[Spectroscopic study of atmospheric pressure argon DC microdischarge].

ABSTRACT

Microhollow cathode discharge or microdischarge is an efficient method to generate plasma in a high pressure gas. In the present work, the emission spectra were observed in an atmospheric pressure argon direct current microdischarge apparatus, using a stainless steel capillary as the cathode, and a stainless steel mesh as the anode. It was shown that all of the seventeen argon spectral lines arose from electronically excited argon atom 4p-4s transition in the wavelength range of 690-860 nm. The dependences of emission intensity on the discharge current, gas pressure and argon flow rate were investigated.
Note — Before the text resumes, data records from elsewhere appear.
sX-LDA run on CaTaNO2 (I4/mcm) finished: mean electron mass = 0.33 m_e
DFT (r2SCAN) run on NiAgS2 (P6_3/mmc, #194), biaxially strained by +1.5% in the (0001) plane finished: reflectance at 589 nm = 49.27 %, refractive index at 589 nm = 3.210, extinction coefficient at 589 nm = 2.754, refractive index at 193 nm = 1.285, extinction coefficient at 193 nm = 1.103
hybrid DFT (HSE06) run on SiO2 (silica) (I4/m, #87), at the lattice parameters of GeO2 finished: computed smallest direct gap = 5.946 eV; vs experiment: unstrained SiO2 (P42/mnm): optical gap = 8.75 eV (single crystal, 290 K, optical absorption threshold)
DFT (r2SCAN) run on CoNiAg2 (P-6m2) finished: volume = 14 Å³/atom
DFT (PBEsol) run on Ti2LaKO6 (Amm2, #38), starting from the Amm2 structure finished: energy of formation = -3.2 eV/atom
DFT (r2SCAN) run on Co3FeSc2 (R-3m, #166) (remark: doubtful: two programs disagree under PBEsol) finished: net moment = 0.8 μB/atom
rVV10 run on MnVSrP2 (I-4m2, #119) (remark: doubtful) finished: elastic constant C13 = 49.43 GPa, elastic constant C33 = 95.44 GPa, elastic constant C44 = 33.54 GPa, largest spin moment on one atom = 2.360 μB, magnetocrystalline anisotropy (positive for an easy axis) = 0.050 meV/atom, magnetocrystalline anisotropy per volume (positive for an easy axis) = 0.431 MJ/m³
DFT (r2SCAN) run on PbHg4Te5 (R-3m, #166) finished: energy of formation = -0.1 eV/atom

First-principles data

Within WC, Pt2Mo-type VNi2 [Immm] (remark: doubtful: it includes the strain energy of another functional's geometry) is found to have a formation enthalpy of -0.26 eV/atom.
Within RPA@r2SCAN, SrZrO2S [P4mm] is found to have a formation enthalpy of -3.12 eV/atom.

Calculated properties

| crystal | symmetry | method | remark | excess enthalpy over a mechanical mixture of P4/nmm CsCdAs and P4/nmm CsZnAs [meV per atom] |
|---|---|---|---|---|
| Cs₂ZnCdAs₂ | P-4m2 | LDA | doubtful: it includes the strain energy of another functional's geometry | 22.25 |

First-principles data

r2SCAN+rVV10 run on rock-salt LiF(100) deposited on rhombohedral CuAlO2(01-12) finished: ideal work of separation = 1.10 J m-2, shortest interfacial contact distance = 1.86 Å, interface dipole Δ = -2.16 eV
r2SCAN+rVV10 run on hexagonal GaS(0001) deposited on cubic ZrO2(111) finished: ideal work of separation = 0.465 J m-2, shortest interfacial contact distance = 3.26 Å, interface dipole Δ = -0.673 eV
r2SCAN+rVV10 run on Fm-3m NaF(100) on Fm-3m HfO2(111) finished: ideal work of separation = 0.642 J m-2, shortest interfacial contact distance = 2.11 Å, interface dipole Δ = -2.00 eV
r2SCAN+rVV10 run on Immm Ti3B4(001) on Pm-3m ScAl3(111) finished: ideal work of separation = 2.63 J m-2, shortest interfacial contact distance = 2.37 Å, ΔΦ (Ti3B4 relative to ScAl3) = -0.555 eV
r2SCAN+rVV10 run on hexagonal La(0001) deposited on cubic ScPt3(111), lattice match 2 finished: ideal work of separation = 3.37 J m-2, shortest interfacial contact distance = 2.70 Å, ΔΦ (La relative to ScPt3) = -1.56 eV
r2SCAN+rVV10 run on Pt(001) on In2O3(110) (bixbyite structure) (remark: this method failed a lab check: a work of adhesion's change between two substrates) finished: ideal work of separation = 1.81 J m-2, work of adhesion Wad (at most 2γ_metal) = 1.81 J m-2, Young contact angle θY = 106 degrees
r2SCAN+rVV10 run on monoclinic Pd5B2(201) deposited on fcc Cu(111) finished: ideal work of separation = 3.17 J m-2, shortest interfacial contact distance = 2.21 Å, ΔΦ (Pd5B2 relative to Cu) = -0.0425 eV
r2SCAN+rVV10 run on hexagonal Co(0001) deposited on β-W(111) finished: ideal work of separation = 4.94 J m-2, shortest interfacial contact distance = 2.42 Å, ΔΦ (Co relative to W) = 0.754 eV
r2SCAN+rVV10 run on cubic Ir(100) deposited on cubic NaCl(100) (remark: this method failed a lab check: work of separation) finished: ideal work of separation = 0.702 J m-2
r2SCAN+rVV10 run on I4/mmm In(001) on Pbcn BiVO4(010) (remark: this method failed a lab check: work of separation) finished: ideal work of separation = 0.561 J m-2
r2SCAN+rVV10 run on trigonal ZrTe2(0001) deposited on fluorite-type HgF2(111) (remark: this method failed a lab check: work of separation) finished: ideal work of separation = 0.582 J m-2
r2SCAN+rVV10 run on Cr(110) on Al-ended V2AlC(0001) (211 MAX structure) finished: ideal work of separation = 3.95 J m-2, work of adhesion Wad (at most 2γ_metal) = 3.95 J m-2, Young contact angle θY = 74.9 degrees, interfacial separation = 2.28 Å
r2SCAN+rVV10 run on cubic PrB6(111) deposited on hexagonal Si3N4(10-10) (remark: this method failed a lab check: work of separation) finished: ideal work of separation = 1.87 J m-2
r2SCAN+rVV10 run on Ir(001)/SnO2(110) interface (remark: this method failed a lab check: a work of adhesion's change between two substrates) finished: ideal work of separation = 2.03 J m-2, work of adhesion Wad (at most 2γ_metal) = 2.03 J m-2, Young contact angle θY = 115 degrees
r2SCAN+rVV10 run on Im-3m W(111) on Fddd TiGe2(010) finished: ideal work of separation = 4.14 J m-2, shortest interfacial contact distance = 2.50 Å, ΔΦ (W relative to TiGe2) = -0.366 eV
r2SCAN+rVV10 run on rhombohedral BaSiF6(11-20) deposited on hexagonal CaIn2P2(0001) finished: ideal work of separation = 0.518 J m-2, shortest interfacial contact distance = 2.54 Å, interface dipole Δ = -0.704 eV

Compound & System & Theory & Remark & Result \\
\hline
clean Cu(111) surface & reaction [C2H5O]* + MoO2Cl2 → Cl* + [C2H5O]MoO2Cl at a full inhibitor layer of ethanol (bound by EtOH → C2H5O* + ½ H2; 4.7 per nm²), simulation cell cross-section 1.48 nm² & optB88-vdW//r2SCAN+rVV10 & not checked against measurements & final-state energy with products adsorbed, relative to reactants at infinite separation -1.22 eV; reaction energy between isolated reactants and isolated products -0.62 eV \\
a-InGaZnO4 & Ga atom (neighbours O at 1.79, 1.85 and 1.89 Å; H at 1.61 Å; nearest metal Ga at 2.99 Å; 1.61 Å from the defect) at an O vacancy holding one H (charge +1; as H on metal; the missing O was bonded to 1 In, 1 Ga and 2 Zn; nearest metals Ga at 1.9 Å, Zn at 2.3 Å, Zn at 2.4 Å, In at 2.5 Å and Zn at 3.2 Å) & r²SCAN & not checked against measurements; a learned potential made the glass; without the cell's charged background, about 0.2 eV higher per unit of positive charge; with the core hole its sign may differ & initial-state Ga 1s core-level shift (CLS) from the mean Ga binding energy in the defect-free film 0.12 eV; initial-state ΔBE(Ga 1s) vs. the same atom without the defect 0.23 eV \\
Simulation summary

Compound; Symmetry; Case; Theory; Result; experimental value
VAu2; Cmcm; -0.5% biaxial strain in the (001) plane; GGA-PBEsol; volume 16 Å³ per atom; unstrained VAu2 (Cmcm): volume 15.93 Å³/atom (diffraction)
Ru2Co3Si10; R-3m; at 2.5 GPa; r²SCAN; change in volume -1.249 %; -
CsLiHgTe2; I-4m2; -; DFT-LDA; "hole mass (harmonic mean over directions) 0.203 m_e; shear modulus (Hill average) 13.81 GPa; Young's modulus (Hill average) 35.01 GPa; elastic constant C11 51.74 GPa; elastic constant C12 10.88 GPa"; -
2H-LiTaSe2; P63/mmc; -; GGA-PBEsol; calculated smallest direct gap 1.535 eV; -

[DFT-PBEsol] HfZr₂Cr₂N₅ (space group C2/m, #12), (001) surface plane, 9.8 Å film: work function = 2.4 eV
[DFT-r2SCAN] Hf₆AlAs₂ (space group P6̄2m, #189), (101̄0) surface plane, 6.3 Å film: work function = 3.8 eV
[DFT-r2SCAN] MoCr₃Rh₄ (space group I4/mmm, #139), (100) surface plane, 5.6 Å film (remark: not the ground state; doubtful): work function = 4.6 eV
[DFT-PBEsol] Ta7Cr6, (10-11) film, about 8 Å thick, with W for the outermost Cr: work function = 4.3 eV
[DFT-r2SCAN] Sc₂Co₃Si (space group P6₃/mmc, #194), (101̄0) surface plane, 12.9 Å film: work function = 3.6 eV
[DFT-PBEsol] Cr₃NAs (space group I4/mcm, #140), (100) surface plane, 5.3 Å film (remark: doubtful: the cells may be in different spin or electronic states, so their differences needn't come from the stated change): work function = 3.8 eV
[WC] IrPtGe₂ (space group P2₁/m, #11), (010) surface plane, 7.4 Å film: work function = 4.7 eV
[HSE12] Mn₄Co₃Ni (space group I4/mmm, #139), (100) surface plane, 6.0 Å film: work function = 4.0 eV
[DFT-PBEsol] Co3Zn (space group R-3m), (10-10) surface, 4.3 Å film: work function = 4.6 eV
[DFT-r2SCAN] LiScPdGe (space group F4̄3m, #216), (110) surface plane, 8.8 Å film: work function = 2.7 eV
[DFT-PBEsol] bcc Ta, (001) surface plane, 14.8 Å film: work function = 3.9 eV; vs measured: work function 4.15 eV (single crystal, (001) face)
[DFT-r2SCAN] KNi₂Sb₂P₂ (space group Immm, #71), (100) surface plane, 12.6 Å film: work function = 3.8 eV
[DFT-r2SCAN] SrCaNb2O6 (space group I-42m), (100) surface, 8.4 Å film: work function = 2.6 eV
[optPBE-vdW] SrY₃In₂ (space group Pmc2₁, #26), (110) surface plane, 9.3 Å film: work function = 3.5 eV
[HISS] ScAuAg, (110) film, about 7 Å thick, with Pd for the outermost Ag: work function = 3.9 eV
[DFT-r2SCAN] Sr₂Ni₃ (space group P3̄m1, #164), (112̄0) surface plane, 8.1 Å film: work function = 2.8 eV
[DFT (LDA)] Co₃AgCu₃ (space group R3m, #160), (112̄0) surface plane, 3.8 Å film: work function = 4.4 eV
[DFT-HSE06] Ba6NiAu (space group P-31c), (10-10) surface, 13.3 Å film: work function = 2.3 eV
[DFT-PBEsol] Sc₅Co₄Cu (space group P4/mmm, #123), (101) surface plane, 12.0 Å film: work function = 3.6 eV
[DFT-r2SCAN] Ti (space group R3̄m, #166), (112̄0) surface plane, 7.2 Å film: work function = 3.3 eV; vs measured: Ti (P63/mmc): work function 4.3 eV (typical literature value)
[vdW-DF-C09] Ir₃Cu₄Al₃ (space group P2/m, #10), (100) surface plane, 22.5 Å film (remark: doubtful: the cells may differ in a second way, such as a distortion that only some of them made, so their differences needn't come from the stated change): work function = 4.5 eV
[DFT-PBEsol] Ta₃W (space group R3̄m, #166), (0001) surface plane, 5.6 Å film: work function = 3.9 eV
[WC] Hf₃ZrBi₂As₂ (space group P3m1, #156), (112̄0) surface plane, 3.9 Å film: work function = 4.4 eV
[HSEsol+SOC] MgScAu₂Si₂ (space group P6̄m2, #187), (112̄0) surface plane, 8.4 Å film: work function = 4.4 eV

First-principles data

formula  space group  method  result
Sc3SI4Br3  #156  r²SCAN+rVV10  normalized first moment of the occupied Br 4p projected density of states about the VBM -2.54 eV
Cs2SnAs2Se9  #4  r²SCAN+rVV10  normalized first moment of the occupied As 4s projected density of states about the VBM -10.86 eV; arsenic 4p occupation number per atom 2.9; selenium 4p occupation number per atom 4.4; normalized first moment of the occupied Se 4p projected density of states about the VBM -2.62 eV
CsTaVS5  #2  r²SCAN+rVV10  normalized first moment of the occupied S 3p projected density of states about the VBM -2.92 eV
K2TlAgBr4  Cmcm  r²SCAN+rVV10  normalized first moment of the occupied Ag 4d projected density of states about the VBM -2.00 eV; bromine 4p occupation number per atom 5.6; normalized first moment of the occupied Br 4p projected density of states about the VBM -1.28 eV
CeAg2Se3  P21/m  r²SCAN+rVV10  normalized first moment of the occupied Se 4p projected density of states about the VBM -2.59 eV
CsAgUS3  #63  r²SCAN+rVV10  normalized first moment of the occupied U 5f projected density of states about the VBM -0.79 eV; sulfur 3p occupation number per atom 4.7; normalized first moment of the occupied S 3p projected density of states about the VBM -2.96 eV
Cs4Ga2Se5  P-1  r²SCAN+rVV10  normalized first moment of the occupied Se 4p projected density of states about the VBM -1.28 eV
GaMo3S6  #44  r2SCAN  normalized first moment of the occupied S 3p projected density of states about the VBM -3.92 eV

We ran r²SCAN on LaIrB (space group P213) and found that its formation energy from the elements is -0.63 eV per atom.
We ran r2SCAN+rVV10 on trigonal Pb$_{2}$SrSe$_{3}$ (space group P$\bar{3}$m1, #164) and found that its formation energy from the elements is -1.23 eV per atom.
When hexagonal PbCdYb (space group P$\bar{6}$2m, #189) is calculated with r²SCAN, the formation energy from the elements is -0.47 eV per atom.
We ran r²SCAN on orthorhombic PdLa (space group Cmcm, #63) and found that its formation energy from the elements is -0.84 eV per atom. In experiments on it, the formation enthalpy is -150 kJ/mol (298 K, high temperature calorimetry).
When tetragonal Tl$_{2}$LiCs$_{2}$Cl$_{5}$ (space group I$\bar{4}$m2, #119) is calculated with r2SCAN+rVV10, the formation energy from the elements is -1.82 eV per atom.
We ran r²SCAN on Sr5Sn3 (space group I4/mcm) and found that its formation energy from the elements is -0.76 eV per atom.
We ran r2SCAN+rVV10 on cubic Li$_{3}$OCl (space group Pm$\bar{3}$m, #221) and found that its formation energy from the elements is -2.03 eV per atom.
We ran r2SCAN+D4 on CuHgSeCl (space group Pmc21) and found that its formation energy from the elements is -0.46 eV per atom.
We ran r2SCAN+rVV10 on tetragonal RuMgY$_{2}$Cl (space group P4/nmm, #129) and found that its formation energy from the elements is -0.86 eV per atom.
When LiZrPt2 (space group Fm-3m) is calculated with r²SCAN, the formation energy from the elements is -0.95 eV per atom.
When trigonal Zn$_{2}$P$_{2}$Se$_{6}$ (space group P$\bar{3}$1m, #162) is calculated with r2SCAN+rVV10, the formation energy from the elements is -0.38 eV per atom.
We ran r²SCAN on Ca2ReH6 (space group Fm-3m) and found that its formation energy from the elements is -0.47 eV per atom.
We ran r²SCAN on cubic PtMg (space group Pm$\bar{3}$m, #221) and found that its formation energy from the elements is -0.88 eV per atom. When PtMg (P213) is measured, the formation enthalpy is -157 kJ/mol (give or take 0.022, at 298 K, by solution calorimetry).
We ran HSE06 on theta-Al$_{2}$O$_{3}$ and found that its formation energy from the elements is -3.13 eV per atom. Measurements on Al2O3 (phase not stated) find a formation enthalpy of -1676 kJ/mol (298.15 K).
We ran r2SCAN+rVV10 on triclinic RhPtSBr$_{5}$ (space group P$\bar{1}$, #2) and found that its formation energy from the elements is -0.46 eV per atom.
We ran GGA-PBEsol on tetragonal ZnPt$_{2}$Li (space group P4/mmm, #123) and found that its formation energy from the elements is -0.54 eV per atom.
First-principles data

## orthorhombic ScNi in #63
BEEF-vdW results
ΔH_f: -0.50 eV atom⁻¹
experimental value: ScNi (Pm-3m): formation enthalpy -89.3 kJ/mol (give or take 0.024, by direct synthesis calorimetry)

## monoclinic Ca₅S₄Se in #12
PBEsol results
ΔH_f: -2.19 eV atom⁻¹

## cubic SnPdTe in #216
PBEsol results
ΔH_f: -0.36 eV atom⁻¹

## cubic CuRhIrSi in #216
r2SCAN+SOC results
ΔH_f: -0.46 eV atom⁻¹

## rhombohedral Al₃BP₄ in #160
r2SCAN+rVV10 results
ΔH_f: -0.46 eV atom⁻¹

## cubic CuSrP in #216
r2SCAN results
ΔH_f: -0.48 eV atom⁻¹

## hexagonal Al₃Ag₂Sr in #191
r2SCAN results
ΔH_f: -0.30 eV atom⁻¹

## cubic SnCa₆O₈ in #225
MS1 results
ΔH_f: -2.84 eV atom⁻¹

## tetragonal Cu₃AuPd₂ in #123
LDA results
remark: doubtful: it includes the strain energy of another functional's geometry
ΔH_f: -0.09 eV atom⁻¹

## orthorhombic Al₂In₂N₃As in #25
LDA results
ΔH_f: -0.60 eV atom⁻¹

## tetragonal PtTaSr in #129
LAK results
ΔH_f: -0.52 eV atom⁻¹

## monoclinic TiPbAg₂S₂Se₂ in #5
r2SCAN results
ΔH_f: -0.68 eV atom⁻¹

## tetragonal RuSc₂Mg₃ in #123
r2SCAN+SOC results
ΔH_f: -0.30 eV atom⁻¹

## ZrHf2S3Se3 in P3m1
LDA results
remark: doubtful: it includes the strain energy of another functional's geometry
ΔH_f: -1.51 eV atom⁻¹

## monoclinic CaSr₂BaTe₄ in #10
r2SCAN+SOC results
ΔH_f: -2.00 eV atom⁻¹

## hexagonal Sn₂Al₃RuZr₃ in #189
HSE06 results
remark: doubtful: it includes the strain energy of another functional's geometry
ΔH_f: -0.61 eV atom⁻¹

The experimental results show that the emission intensity increased with discharge current from 1 to 6 mA and argon flow rate from 100 to 700 mL x min(-1). The dependence of emission intensity on gas pressure exhibited different characteristics, i.e., spectral signal increased with the gas pressure, but reached the intensity maximum at 13.3 kPa, and decreased afterwards. The argon atom spectral lines 763.51 and 772.42 nm were chosen to measure the electron excitation temperature by the intensity ratio of two spectral lines. The electron excitation temperature was determined to be in the range of 2000 to 2800 K in the atmospheric pressure argon microdischarge. The changes in electron excitation temperature with discharge current, gas pressure and argon flow rate were explored, indicating that the electron excited temperature increased with the discharge current, but decreased when gas flow rate or argon pressure increased.